FREQUENTLY ASKED QUESTIONS (FAQs)
How to repot a succulent?
Succulents can be fragile, so repotting needs to be handled with care. Clean off all the dirt from around the root system—get as much off as you can—before transferring into new soil. An old paintbrush works well for this, but you can just use your hands, too. Succulents like well-draining soil with rockier substrates, like pumice or sand.
Make sure the pot you are repotting your plant in has a drainage hole for water. If it doesn’t, it’s best to repot into a plastic nursery pot and place it in another fun, decorative pot. This allows the non-draining pot to be used as a water catcher, which needs to be dumped of standing water after every water.
Depending on the type of succulent, you might lose a few leaves during the transfer, but this is normal. If your succulent is healthy, it will fill back out.
How do you propagate succulents?
It is very easy to propagate succulents. Succulents reproduce mainly from propagated leaves, as a single leaf has the ability to create an entirely new plant. Succulent seeds are hard to come by and even harder to grow, so most succulents you see were most likely grown from a propagated leaf.

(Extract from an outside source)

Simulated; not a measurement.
{"material": "amorphous Al₀.₈Hf₀.₂O₁.₆ on Si", "family": "amorphous insulators on silicon, germanium and other cubic channels", "design": {"channel": "Si", "host": "Al", "guest": "Hf", "share": 0.2, "nitrogen": 0}, "what": "one periodic stack of amorphous Al₀.₈Hf₀.₂O₁.₆ and Si(001), with two interfaces", "formula": "Al40Hf10O96Si88", "method": "A stack is periodic, with two abrupt interfaces on Si(001), and has no native oxide, interlayer, hydrogen or fixed charge. The insulator has just enough extra anions to take the electrons of the faces' cut bonds. The insulator was melted and quenched between the faces by the learned potential PET-MAD, with every mass set to 25 u, under restraints that keep the channel whole, its back bonds free of anions, the anions apart and the film unpolarised. Then r²SCAN relaxed it for up to about eight steps at one k-point, with the channel's inner planes held, and lined up the two sides by the potentials at their atoms. The insulator's edges are medians over 6 cells of the glass alone, which PET-MAD quenched and r²SCAN relaxed. They are from PBE0 with 1/ε∞ of exact exchange, in one snapshot of PET-MAD's zero-point and 300 K vibrations. The channel's edges are HSE06's at r²SCAN's lattice, with the valence edge raised as spin–orbit coupling raises r²SCAN's. The code is our DFT code, but for the channel's lattice and spin–orbit shift and the glass's ε∞, which are VASP's.", "check_against_measurements": {"summary": "This method failed its check, against internal photoemission from one group on 12 channels and photoemission from seven groups on silicon. Between channels, a change in the insulator's conduction edge over the channel's valence edge was 0.68 eV off (root mean square), where 0.5 was allowed and predicting no change gives 0.70. A change of insulator was 0.69 eV off for electrons, against 0.64, and 0.87 for holes, against 0.92. Without silica, both were about twice as far off as predicting no change. Against internal photoemission, the conduction edges of insulators other than silica lay 0.5 eV too low on silicon, on average, and 0.5 eV too high on germanium. Barriers for holes were 0.7 eV too high on average, and Al₂O₃'s and HfO₂'s on silicon 0.9 to 2.3 eV too high. Nine of the alloy channels weren't compared, SiGe among them. The channel's gap, which the barrier for electrons subtracts, is unchecked, as are the density, the permittivity and the bonds.", "properties": {}}, "caveats": ["The potential feels no long-range field, and it sets where the ions near the interface end up, and so the interface's dipole. Melting eight pairs again in r²SCAN moved their mean barriers by up to 0.7 eV, and the standard errors leave that out.", "A stack has a gap if r²SCAN gives it over 0.3 eV at its one k-point. The others are averaged in, and the mean is unsound if they are the majority.", "By our own rule, a cell is partly crystallised if its cations' strongest Bragg peak is over half a perfect crystal's. Glassy ones have 0.15 to 0.4 of it, and some lie between.", "The hybrid's gaps of these glasses can miss those of real films by about 2 eV either way. Silica's is 9.9 eV against a measured 8.9 (Afanas'ev and Stesmans, 2000)."], "why_null": "On silicon, melts by this potential put the conduction edges of Al₂O₃, AlN and ZrO₂ 0.9 to 1.7 eV below those from internal photoemission, so such melts' barriers are left null where the cations are mostly Al or mostly Zr.", "against_photoemission": "This very pair wasn't compared. In the check's Al₂O₃ on Si, the insulator's conduction edge over the channel's valence edge is 1.37 eV below the median of 4 series of measurements (whose values span 0.6 eV), and the barrier for holes is 1.87 eV above the median of 6 series of measurements (whose values span 1.0 eV). This design may miss by another amount.", "this_stack": {"electron_barrier_ev": null, "hole_barrier_ev": null, "r2scan_gap_at_one_k_point_ev": 1.08}, "mean_of_all_stacks": {"electron_barrier_ev": null, "hole_barrier_ev": null, "percent_with_a_gap": 100.0}, "partly_crystallised": false, "strongest_bragg_peak_of_the_cations": 0.237, "mean_atom_of_the_channel_faces": {"bonds_to_insulator_anions": 2.0, "bonds_to_insulator_cations": 0.062, "bonds_along_the_face": 0.0, "share_with_under_four_bonds": 0.0}, "largest_force_left_ev_angstrom": 0.051, "quench_ps": 13.8, "structure_from_learned_potential": {"lattice_angstrom": [[10.88, 0.0, 0.0], [0.0, 10.88, 0.0], [0.0, 0.0, 30.551]], "sites_fractional": [["Si", 0.0178, 0.0211, 0.4483], ["Si", 0.2444, 0.2081, 0.449], ["Si", 0.0316, 0.5139, 0.4462], ["Si", 0.2318, 0.7317, 0.4545], ["Si", 0.516, 0.0061, 0.44], ["Si", 0.7092, 0.2304, 0.4461], ["Si", 0.5113, 0.5249, 0.4465], ["Si", 0.7313, 0.7161, 0.4483], ["Si", 0.1408, 0.3688, 0.4049], ["Si", 0.3738, 0.1142, 0.397], ["Si", 0.1234, 0.8722, 0.4056], ["Si", 0.3723, 0.6344, 0.4032], ["Si", 0.6144, 0.3776, 0.4012], ["Si", 0.8733, 0.1314, 0.4052], ["Si", 0.6323, 0.8631, 0.4014], ["Si", 0.8779, 0.6154, 0.4034], ["Si", 0.0023, 0.253, 0.3591], ["Si", 0.2439, 0.9912, 0.356], ["Si", 0.9982, 0.7489, 0.3586], ["Si", 0.254, 0.5006, 0.358], ["Si", 0.4959, 0.2499, 0.3556], ["Si", 0.7536, 0.0002, 0.3582], ["Si", 0.4988, 0.7506, 0.3564], ["Si", 0.7494, 0.4963, 0.3573], ["Si", 0.125, 0.125, 0.3116], ["Si", 0.375, 0.375, 0.3116], ["Si", 0.125, 0.625, 0.3116], ["Si", 0.375, 0.875, 0.3116], ["Si", 0.625, 0.125, 0.3116], ["Si", 0.875, 0.375, 0.3116], ["Si", 0.625, 0.625, 0.3116], ["Si", 0.875, 0.875, 0.3116], ["Si", 0.0, 0.0, 0.2671], ["Si", 0.25, 0.25, 0.2671], ["Si", 0.0, 0.5, 0.2671], ["Si", 0.25, 0.75, 0.2671], ["Si", 0.5, 0.0, 0.2671], ["Si", 0.75, 0.25, 0.2671], ["Si", 0.5, 0.5, 0.2671], ["Si", 0.75, 0.75, 0.2671], ["Si", 0.125, 0.375, 0.2226], ["Si", 0.375, 0.125, 0.2226], ["Si", 0.125, 0.875, 0.2226], ["Si", 0.375, 0.625, 0.2226], ["Si", 0.625, 0.375, 0.2226], ["Si", 0.875, 0.125, 0.2226], ["Si", 0.625, 0.875, 0.2226], ["Si", 0.875, 0.625, 0.2226], ["Si", 0.0, 0.25, 0.1781], ["Si", 0.25, 0.0, 0.1781], ["Si", 0.0, 0.75, 0.1781], ["Si", 0.25, 0.5, 0.1781], ["Si", 0.5, 0.25, 0.1781], ["Si", 0.75, 0.0, 0.1781], ["Si", 0.5, 0.75, 0.1781], ["Si", 0.75, 0.5, 0.1781], ["Si", 0.125, 0.125, 0.1335], ["Si", 0.375, 0.375, 0.1335], ["Si", 0.125, 0.625, 0.1335], ["Si", 0.375, 0.875, 0.1335], ["Si", 0.625, 0.125, 0.1335], ["Si", 0.875, 0.375, 0.1335], ["Si", 0.625, 0.625, 0.1335], ["Si", 0.875, 0.875, 0.1335], ["Si", 0.9928, 0.0066, 0.0872], ["Si", 0.2448, 0.2556, 0.0896], ["Si", 0.9961, 0.5028, 0.0872], ["Si", 0.251, 0.7517, 0.0888], ["Si", 0.4963, 0.0018, 0.0901], ["Si", 0.7569, 0.2493, 0.0891], ["Si", 0.492, 0.5072, 0.0903], ["Si", 0.7504, 0.7547, 0.0882], ["Si", 0.1248, 0.3797, 0.0424], ["Si", 0.3701, 0.1292, 0.048], ["Si", 0.1268, 0.8828, 0.0468], ["Si", 0.3731, 0.6292, 0.0415], ["Si", 0.6253, 0.3812, 0.0524], ["Si", 0.8765, 0.1356, 0.0371], ["Si", 0.628, 0.8879, 0.0454], ["Si", 0.8773, 0.6358, 0.0415], ["Si", 0.034, 0.2391, 0.9922], ["Si", 0.2318, 0.0244, 0.0023], ["Si", 0.0304, 0.7457, 0.9994], ["Si", 0.2259, 0.5226, 0.9974], ["Si", 0.5102, 0.2485, 0.0102], ["Si", 0.7142, 0.0395, 0.9974], ["Si", 0.5189, 0.7491, 0.0027], ["Si", 0.723, 0.5204, 0.0068], ["O", 0.2798, 0.7736, 0.5024], ["Al", 0.2429, 0.8392, 0.6557], ["Al", 0.3332, 0.3205, 0.6695], ["O", 0.2519, 0.3995, 0.7904], ["Al", 0.0722, 0.4689, 0.5389], ["O", 0.5338, 0.6832, 0.6469], ["O", 0.0219, 0.3047, 0.7611], ["O", 0.1485, 0.9857, 0.6475], ["O", 0.3676, 0.623, 0.7544], ["O", 0.2208, 0.7515, 0.7924], ["O", 0.7948, 0.853, 0.7819], ["O", 0.2321, 0.4157, 0.5486], ["O", 0.4899, 0.0238, 0.892], ["Hf", 0.6647, 0.77, 0.8372], ["Al", 0.9942, 0.5773, 0.7503], ["O", 0.5703, 0.8054, 0.7781], ["Hf", 0.1084, 0.7697, 0.8972], ["O", 0.3585, 0.9659, 0.8005], ["Al", 0.0692, 0.343, 0.7052], ["O", 0.9916, 0.4473, 0.4915], ["O", 0.7883, 0.7687, 0.4932], ["O", 0.7144, 0.0227, 0.7192], ["Al", 0.8227, 0.9456, 0.6076], ["O", 0.1818, 0.149, 0.7875], ["O", 0.3248, 0.2093, 0.4948], ["O", 0.2771, 0.6665, 0.6586], ["O", 0.7379, 0.0043, 0.9473], ["O", 0.4009, 0.2318, 0.8025], ["Al", 0.797, 0.168, 0.7104], ["O", 0.2043, 0.8046, 0.5963], ["Al", 0.0956, 0.3795, 0.8056], ["O", 0.9132, 0.0899, 0.6164], ["O", 0.2551, 0.2058, 0.6149], ["O", 0.2903, 0.962, 0.9597], ["O", 0.0013, 0.7363, 0.7337], ["O", 0.535, 0.8731, 0.7], ["O", 0.9007, 0.9009, 0.66], ["Al", 0.1232, 0.8247, 0.7552], ["Al", 0.4616, 0.4924, 0.7469], ["Al", 0.8728, 0.6175, 0.8709], ["O", 0.7653, 0.6099, 0.821], ["Al", 0.1814, 0.3325, 0.5946], ["O", 0.382, 0.6149, 0.572], ["Al", 0.0008, 0.0297, 0.6621], ["O", 0.7041, 0.2043, 0.6638], ["O", 0.1202, 0.6279, 0.9902], ["Al", 0.0517, 0.7402, 0.591], ["O", 0.604, 0.5416, 0.7272], ["O", 0.3775, 0.942, 0.6439], ["O", 0.282, 0.7149, 0.9102], ["O", 0.87, 0.4553, 0.8898], ["O", 0.7426, 0.9245, 0.8617], ["Al", 0.2958, 0.2585, 0.758], ["Al", 0.6844, 0.8607, 0.7358], ["Al", 0.4029, 0.5982, 0.6281], ["O", 0.5234, 0.4485, 0.7985], ["O", 0.4906, 0.539, 0.9163], ["O", 0.0767, 0.5446, 0.7986], ["O", 0.3938, 0.3637, 0.7234], ["O", 0.4384, 0.476, 0.4887], ["O", 0.4642, 0.2148, 0.6561], ["Al", 0.3902, 0.4725, 0.5423], ["Al", 0.8622, 0.8791, 0.5226], ["O", 0.3018, 0.9967, 0.5585], ["O", 0.8826, 0.1107, 0.7947], ["O", 0.4881, 0.7995, 0.9547], ["Al", 0.5197, 0.8449, 0.6379], ["Al", 0.9122, 0.7561, 0.6845], ["O", 0.7532, 0.7348, 0.6959], ["O", 0.1292, 0.1251, 0.9851], ["O", 0.6249, 0.6391, 0.9898], ["O", 0.1289, 0.6222, 0.4628], ["Al", 0.4742, 0.0927, 0.7967], ["O", 0.43, 0.4459, 0.6442], ["O", 0.3663, 0.33, 0.8813], ["O", 0.6444, 0.9559, 0.6253], ["O", 0.0662, 0.3302, 0.8594], ["O", 0.5068, 0.3673, 0.5654], ["O", 0.4695, 0.0926, 0.7386], ["O", 0.0204, 0.8115, 0.9513], ["Hf", 0.8819, 0.2706, 0.6121], ["Al", 0.3991, 0.6359, 0.8825], ["Al", 0.7668, 0.3304, 0.8848], ["O", 0.9555, 0.7759, 0.855], ["Hf", 0.7155, 0.4666, 0.7787], ["O", 0.6171, 0.1124, 0.4524], ["O", 0.6066, 0.1445, 0.9928], ["Al", 0.3917, 0.4024, 0.9288], ["O", 0.8531, 0.5186, 0.7421], ["Hf", 0.5882, 0.344, 0.6298], ["O", 0.0249, 0.6868, 0.6485], ["Hf", 0.8984, 0.9391, 0.8261], ["O", 0.6242, 0.1085, 0.8201], ["O", 0.7532, 0.343, 0.8269], ["O", 0.0664, 0.9529, 0.7832], ["O", 0.0205, 0.2902, 0.9391], ["O", 0.0559, 0.601, 0.5672], ["Al", 0.6123, 0.2632, 0.5391], ["O", 0.2219, 0.9089, 0.8702], ["O", 0.8458, 0.1842, 0.8841], ["O", 0.5328, 0.1174, 0.5496], ["O", 0.718, 0.2834, 0.5835], ["O", 0.6341, 0.2633, 0.9039], ["Al", 0.3937, 0.3808, 0.8298], ["O", 0.3325, 0.5502, 0.8418], ["Al", 0.0291, 0.4339, 0.9046], ["O", 0.9464, 0.3134, 0.6692], ["O", 0.9608, 0.1057, 0.7112], ["O", 0.4891, 0.8472, 0.5758], ["Al", 0.1435, 0.5715, 0.6606], ["O", 0.6948, 0.4822, 0.6457], ["Hf", 0.5556, 0.0707, 0.6848], ["O", 0.2081, 0.2541, 0.7055], ["Al", 0.3302, 0.813, 0.5548], ["O", 0.092, 0.5079, 0.7107], ["Al", 0.6556, 0.608, 0.6782], ["O", 0.71, 0.2837, 0.4957], ["O", 0.4947, 0.7585, 0.8645], ["Al", 0.1936, 0.0122, 0.8244], ["O", 0.6231, 0.6179, 0.4621], ["O", 0.7308, 0.4711, 0.9567], ["Al", 0.2467, 0.5859, 0.7951], ["Al", 0.5931, 0.971, 0.5654], ["O", 0.2396, 0.8518, 0.7155], ["O", 0.4443, 0.3302, 0.9745], ["Al", 0.3883, 0.0815, 0.5201], ["O", 0.1914, 0.4232, 0.6426], ["O", 0.7319, 0.676, 0.8971], ["Al", 0.2714, 0.0463, 0.6126], ["O", 0.1261, 0.12, 0.4612], ["O", 0.4545, 0.9678, 0.4869], ["Hf", 0.3823, 0.8912, 0.9102], ["Hf", 0.658, 0.0863, 0.8944], ["Al", 0.7459, 0.1989, 0.8002], ["O", 0.7381, 0.273, 0.7491], ["O", 0.2491, 0.4661, 0.9487], ["Al", 0.6397, 0.5881, 0.9322], ["O", 0.9269, 0.8389, 0.5763], ["O", 0.0399, 0.5929, 0.8944], ["O", 0.7505, 0.9654, 0.5534], ["O", 0.0515, 0.0588, 0.8583], ["Hf", 0.3911, 0.8182, 0.7589], ["Al", 0.0046, 0.1916, 0.8848], ["O", 0.9636, 0.9661, 0.4934], ["O", 0.0235, 0.3388, 0.5772], ["Al", 0.0271, 0.1319, 0.7658]]}, "structure_after_r2scan": {"lattice_angstrom": [[10.88, 0.0, 0.0], [0.0, 10.88, 0.0], [0.0, 0.0, 30.551]], "sites_fractional": [["Si", 0.0186, 0.0199, 0.4463], ["Si", 0.2451, 0.2056, 0.4468], ["Si", 0.0324, 0.511, 0.4448], ["Si", 0.2302, 0.7301, 0.4516], ["Si", 0.517, 0.003, 0.4382], ["Si", 0.7094, 0.2279, 0.4432], ["Si", 0.5108, 0.5211, 0.4443], ["Si", 0.7309, 0.711, 0.446], ["Si", 0.1424, 0.3673, 0.4042], ["Si", 0.3744, 0.1115, 0.396], ["Si", 0.1227, 0.8709, 0.4044], ["Si", 0.3723, 0.6329, 0.4024], ["Si", 0.6142, 0.3752, 0.3997], ["Si", 0.8741, 0.1305, 0.4042], ["Si", 0.6333, 0.8604, 0.4006], ["Si", 0.8784, 0.6119, 0.4024], ["Si", 0.0028, 0.2525, 0.3583], ["Si", 0.2431, 0.9902, 0.3551], ["Si", 0.9973, 0.7476, 0.3578], ["Si", 0.2539, 0.5, 0.3572], ["Si", 0.4952, 0.2482, 0.3548], ["Si", 0.753, 0.9997, 0.3577], ["Si", 0.4984, 0.7499, 0.3557], ["Si", 0.7486, 0.4953, 0.3563], ["Si", 0.125, 0.125, 0.3116], ["Si", 0.375, 0.375, 0.3116], ["Si", 0.125, 0.625, 0.3116], ["Si", 0.375, 0.875, 0.3116], ["Si", 0.625, 0.125, 0.3116], ["Si", 0.875, 0.375, 0.3116], ["Si", 0.625, 0.625, 0.3116], ["Si", 0.875, 0.875, 0.3116], ["Si", 0.0, 0.0, 0.2671], ["Si", 0.25, 0.25, 0.2671], ["Si", 0.0, 0.5, 0.2671], ["Si", 0.25, 0.75, 0.2671], ["Si", 0.5, 0.0, 0.2671], ["Si", 0.75, 0.25, 0.2671], ["Si", 0.5, 0.5, 0.2671], ["Si", 0.75, 0.75, 0.2671], ["Si", 0.125, 0.375, 0.2226], ["Si", 0.375, 0.125, 0.2226], ["Si", 0.125, 0.875, 0.2226], ["Si", 0.375, 0.625, 0.2226], ["Si", 0.625, 0.375, 0.2226], ["Si", 0.875, 0.125, 0.2226], ["Si", 0.625, 0.875, 0.2226], ["Si", 0.875, 0.625, 0.2226], ["Si", 0.0, 0.25, 0.1781], ["Si", 0.25, 0.0, 0.1781], ["Si", 0.0, 0.75, 0.1781], ["Si", 0.25, 0.5, 0.1781], ["Si", 0.5, 0.25, 0.1781], ["Si", 0.75, 0.0, 0.1781], ["Si", 0.5, 0.75, 0.1781], ["Si", 0.75, 0.5, 0.1781], ["Si", 0.125, 0.125, 0.1335], ["Si", 0.375, 0.375, 0.1335], ["Si", 0.125, 0.625, 0.1335], ["Si", 0.375, 0.875, 0.1335], ["Si", 0.625, 0.125, 0.1335], ["Si", 0.875, 0.375, 0.1335], ["Si", 0.625, 0.625, 0.1335], ["Si", 0.875, 0.875,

If a healthy leaf drops or gets knocked off, you can lay it gently on top of some soil and ignore it. Within weeks, the leaf will start to root and, eventually, you will see a tiny plant at the base of the leaf. Let the big leaf completely dry up and shrivel away before picking it off; all the water the new plant needs is coming from that parent leaf.
You can also water propagate succulent leaves. Grab a clear jar or glass and fill it halfway with some water. Then, secure some cling wrap over the opening of the jar, making sure it’s pulled taut. Poke holes in the cling wrap that would be big enough for a succulent leaf to fit in, but not big enough for it to fall through. The end of the leaf should be closest to the water when you stick the leaf in. Put this jar in a sunny spot and ignore it. Eventually, it will grow roots and a new plant. The water in the jar makes the roots reach for it as well as creates humidity.
Keep in mind that propagation is never 100% guaranteed. Some leaves won’t make it, but some will. This is normal. Keep trying and eventually, you will succeed in propagating new succulents!
Why is my succulent turning yellow, translucent, and/or mushy?
These are all signs of overwatering. The bottom leaves will show these signs first, as they are closer to the root system. There is a very good chance these leaves will fall off. If you gently squeeze a succulent leaf that looks like this, excess water will easily sponge out of it.
Though you can hope that the soil dries out and only affects a few leaves, the best course of action to ensure the life of your succulent if overwatered is to repot it with drier soil and allow for that soil to fully dry out before watering again. Succulents prefer to go long times in between waterings and dry out 100% of teh way and then some.
If root rot has already set in, you might need to trim off the rotten roots, or even cut off the healthy top of the succulent and allow it to reroot. If you can’t salvage the whole plant, you can take the healthy leaves off and propagate them.
Why are my succulent’s leaves wrinkled?
Wrinkled succulent leaves are caused by the elusive underwatering. This will usually happen after a long, long period of no water. Your succulent has been drinking the stored water in the leaves, and now that that’s depleting, it needs some more water! Double-check your soil to confirm the dryness, then give it a big drink. Don’t let your succulent sit in the excess water, though!